More than 20,000 Kansas citizens were prevented from participating in the 2016 election because of voter suppression, said Davis Hammet, the 27-year-old founder of Loud Light, an organization that focuses on increasing youth civic participation in Kansas. Hammet, along with three other Kansas voter experts, will address the topic of voter suppression in a panel discussion sponsored by the ACLU of KU. The panel discussion will begin at 5:30 p.m. on Thursday, Oct. 5, in the Centennial Room of the Kansas Union. “It’s so bad, voter suppression,” Hammet said. “Kansas is the voter suppression capital of the country, and it calls into [question] the legitimacy of every elected official. So that’s why these issues are critical.

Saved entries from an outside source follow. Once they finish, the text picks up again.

| Crystal | Functional | Work of adhesion W_adh for rigid separation [J m⁻²] |
|---|---|---|
| Zn (0001)/Sb₂Te₃ monolayer junction | ML-r²SCAN+rVV10 | 0.49 |
| TiC (100)/h-BN monolayer junction | ML-r²SCAN+rVV10 | 0.40 |
| Hf (101̄0)/WSSe monolayer (S side down) junction | ML-r²SCAN+rVV10 | 3.25 |
| monolayer Sb2Te3 on TiN(110) | ML-r²SCAN+rVV10 | 1.62 |
| NiSi₂ (110)/InSe monolayer junction | ML-r²SCAN+rVV10 | 0.33 |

It’s really about do we have a democracy or not in Kansas.”
Along with Hammet, the members of the panel are Mark Johnson, a university law professor and a member of the Board of Directors of the ACLU of Kansas; Steve Lopes, coordinator of the Johnson County Voting Coalition; and Jamie Shew, the Douglas County Clerk.
In addition to discussing voter suppression laws in Kansas, the panel will also suggest ways in which students can increase voter turnout among youth, said Sara Muench, president of the ACLU of KU.
“We’ve asked our panelists thus far, just start getting in your head, what are some ideas that students can do to be mobilized,” Muench said.